Kunmanara (Whiskey) Tjukangku
Born: 1939
Died: 2015
Yankunyjatjara language group
Art Centre: Iwantja Arts, Indulkana SA
Senior Yankunytjatjara elder and Ngankari (traditional healer) Kunmanara (Whiskey) Tjukangku was one of the first art men of Indulkana, and a founding member of Iwantja Arts and Crafts. In his words, ‘I was the first man to start being an artist at Iwantja, so I was the original member … I paint a lot and I learned linocuts at Iwantja. I remember culture designs that no one else knows.’
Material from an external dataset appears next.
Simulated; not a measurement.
{"formula": "CsThBS4", "space_group": "P2_1/m", "property": "band gap", "method": {"name": "HSE06, without phonons or spin–orbit coupling, but for the values that name the coupling", "program": "dft", "known_error": "In our tests on 150 semiconductors to which it gave 1 to 4 eV, HSE06 missed the measured gap by 0.3 eV on average, and was up to about 1 eV too narrow in ionic ones."}, "notes": ["HSE06's band edges were sought on its k-mesh, at points where the ground state's bands lie at or near their edges, and where its own levels pointed to a narrower gap. So a place that symmetry doesn't fix is usually taken from those bands, and is only rough.", "The change that spin–orbit coupling makes to the gap is from HSE06 made self-consistent with it.", "Coordinates of k are in the reciprocal axes of the conventional cell."], "structure": {"cell": {"a": 5.996, "b": 6.489, "c": 9.158, "beta": 105.02}, "sites": [["Cs", "2e", 0.2394, 0.25, 0.4308], ["Th", "2e", 0.6889, 0.25, 0.9543], ["B", "2e", 0.1465, 0.25, 0.824], ["S", "2e", 0.171, 0.25, 0.0433], ["S", "2e", 0.8399, 0.25, 0.6966], ["S", "4f", 0.3149, 0.0065, 0.7884]], "relaxed_in": "r²SCAN+rVV10", "starting_structure": "a calculated one from the Alexandria database"}, "values": {"band_gap_eV": 3.29, "gap_type": "indirect", "valence_top_at": "near k = (0.13, 0, −0.43)", "conduction_bottom_at": "near k = (0.34, 0, −0.14)", "least_direct_gap_eV": 3.38, "least_direct_gap_at": "near k = (0.17, 0, −0.5)", "band_gap_with_spin_orbit_eV": 3.26, "least_direct_gap_with_spin_orbit_eV": 3.38}, "ground_state": {"method": "r²SCAN+rVV10", "program": "dft", "energy_above_hull_meV_per_atom": 0, "band_gap_eV": 2.79, "band_gap_with_spin_orbit_eV": 2.77, "magnetic_order": "none"}, "run_times": {"this_property": ["HSE06 single point with band energies, 2 runs (14 atoms): 14 s (24 k-points, bands at 8 k-points) and 18 s (12 k-points, bands at 3 k-points) on 16 vCPUs.", "HSE06+SOC single point with band energies (14 atoms, 12 k-points, bands at 3 k-points): 90 s on 16 vCPUs (Intel Xeon).", "Together these used 33 vCPU-minutes."]}}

Mr Tjukangku grew up in both Pukatja (Ernabella) and De Rose Hill (SA). He says: ‘When I was a young boy I worked on a cattle station and learnt about cattle. When I grew to be a teenager I worked hard with the cattle in other stations doing mustering and trucking them ready for travel. As a little boy, I sat there on the station for a long time with a camel and Ernie Bagger who owned camel at Granite Downs (Indulkana). I couldn't say my Aboriginal name when I was young so one day I got a new name. I got my name "Whiskey" from Eric whose camel had that same name.’
As a young man he worked as a desert stockman alongside life-long friends and painting colleagues Alec Baker, Peter Mungkuri, and Jimmy Pompey.